Network Layers

In the network, there are two main parts, one is network edge, the other is network core. The network edge is end system, which running applications. The network core is routers and interconnected network.

We used the layered architecture in OSI model, it can help us decompose the complexity of network, develop protocol separately. Also implementation in one layer can change without affecting other layers. In the above layers, we do not need to concern the details of lower layers.

I want to talk about 5 layers in this blog.

• physical layer
• data link layer
• network layer
• transport layer
• application layer

Application layer

This layer provides user with access to network resources. HTTP is the most popular protocol in this layer. It uses tcp as transport protocol. When we open a connection with a remote host, we will pipeline the requests. It can reduce the transport layer connection cost and reduce latency by avoiding slow-starts.

DNS is addressing mechanism in this layer. The url is not what the computer will send requests to, it is the ip of that remote host. DNS is a directory service for the Internet. DNS will translate url to ip for you.
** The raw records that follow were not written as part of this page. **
First-principles data

Na2ZrI6 in R-3 by r2SCAN+rVV10 -> m$_{h}$ (∥ ab) 1.9 m_e, hole effective mass along the c axis 0.39 m_e
C10H18O2 in C2 by r2SCAN+rVV10 -> effective mass of holes in a direction inclined at 20° to [101] 9.1 m_e, b-axis hole mass m$_{h}$,b 26 m_e
RbBCl$_{3}$ in Pnnm, #58 by r2SCAN+rVV10 -> hole effective mass along the a axis 1.8 m_e, hole effective mass along the c axis 8.7 m_e
keatite (SiO$_{2}$) by r²SCAN -> m$_{h}$ (∥ ab) 5.1 m_e, hole effective mass along the c axis 23 m_e
Cs$_{2}$Zn$_{2}$O$_{3}$ in C2/m, #12 by r²SCAN -> hole effective mass along the a axis 1.4 m_e, b-axis hole mass m$_{h}$,b 1.9 m_e, hole effective mass perpendicular to the ab plane 32 m_e
KSb$_{5}$S$_{8}$ in Pc, #7 by r2SCAN+rVV10 -> effective mass of holes in a direction inclined at 20° to [101] 2.3 m_e, effective mass of holes in a direction inclined at 8° to [10−1] 9.3 m_e, b-axis hole mass m$_{h}$,b 15 m_e
Sr$_{2}$MgSe$_{3}$ in Pnma, #62 by r2SCAN+rVV10 -> hole effective mass along the c axis 0.50 m_e, hole effective mass along the a axis 1.3 m_e, b-axis hole mass m$_{h}$,b 2.3 m_e
CsPuBS4 in P-1 by r²SCAN -> effective mass of holes at 2° to the b-axis 0.57 m_e, m* of holes at 9° from the a-axis 1.8 m_e
botallackite (Cu$_{2}$(OH)$_{3}$Cl) by r2SCAN+rVV10 -> b-axis hole mass m$_{h}$,b 1.6 m_e, effective mass of holes in a direction inclined at 9° to [101] 12 m_e, effective mass of holes in a direction inclined at 8° to [10−1] 22 m_e
USc2Rb2S6 in C2/m by r2SCAN+rVV10 -> b-axis hole mass m$_{h}$,b 14 m_e, hole effective mass along the a axis 19 m_e
Cs$_{3}$NaCr$_{2}$O$_{8}$ in P-3m1, #164 by r²SCAN -> m$_{h}$ (∥ ab) 10 m_e, hole effective mass along the c axis 3.1 m_e
Tb$_{3}$InS$_{6}$ in Pnnm, #58 by r²SCAN -> b-axis hole mass m$_{h}$,b 1.1 m_e, hole effective mass along the c axis 1.6 m_e, hole effective mass along the a axis 1.8 m_e
Y$_{2}$As$_{4}$O$_{9}$ in P-1, #2 by r²SCAN -> hole mass 12° off the ab-plane normal 0.91 m_e, effective mass of holes at 15° to the b-axis 3.7 m_e, hole eff. mass (24° from bc-plane normal) 6.7 m_e
CuMg$_{14}$CoO$_{16}$ in Pmmm, #47 by r2SCAN+U -> hole effective mass along the a axis 2.0 m_e, b-axis hole mass m$_{h}$,b 19 m_e, hole effective mass along the c axis 34 m_e
NdPS in Pnma by r²SCAN -> hole effective mass along the a axis 1.7 m_e, hole effective mass along the c axis 2.9 m_e, b-axis hole mass m$_{h}$,b 3.1 m_e
NiBaO2 in Cmcm by r2SCAN+U -> hole effective mass along the c axis 0.67 m_e, hole effective mass along the a axis 5.6 m_e, b-axis hole mass m$_{h}$,b 15 m_e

DNS is also a hierarchical structure in name-servers. When querying a domain, we first look it up in local name servers. If there is no cache for this url, it will do iterator look up. For example, take “library.cmu.edu” as an example.

1. Ask root domain name-server the address for “edu” name-server
2. Ask “edu” name-server the address for “.cmu.edu” name-server
3. Ask “cmu.edu” name-server the address for “library.cmu.edu”

DNS is running over UDP. DNS did not need tcp retransmission when lost, just try another nameserver. Also tcp takes long time to set up. DNS needs quick query.

We could use dig to play with DNS.

• dig domain you could use this to get the ip for that domain name server.
• -t specify the type for that record “MX/PTR/A/NS/CNAME”
• -x inverse search

Transport layer

The mission for this layer is to build logical connections between applications which run on different hosts. The addressing mechanism is multiplex, with port number bound to different applications. Data type is segment. In this protocol, it will break data to segments and re-assembly them.

UDP is connectionless service, it means it does not need time to create the connection between the hosts. It is fast and each segment is handled independently. The problem is it is possible to lose segments and out-of-order. There is no congestion control mechanism. In its segment, it has checksum field, which could help detect errors.

Let’s talk about several real data transport protocol, which help us transmit data reliable, including Stop-n-Wait, Go Back N & Selective Repeat. Stop-n-wait is the simplest one. Sender will resend if it did not get ACK or get NACK from the receiver. The problem is it is possible to lose ACK or segment, we could not distinguish them. We may resend the same segment several time.

Go back N uses a sliding window. The receiver only send ACK for correctly-received segment with highest in-order segment. If it received out-of-order segment, it just discard them. Selective Repeat uses receiver’s sliding window to solve this problem. Receiver individually ACKs all correctly received segments and sender only resends segments for which ACK not received.

TCP is a point-to-point, reliable, pipelined protocol. It has flow control and congestion control. In the beginning, there is a three-way handshake.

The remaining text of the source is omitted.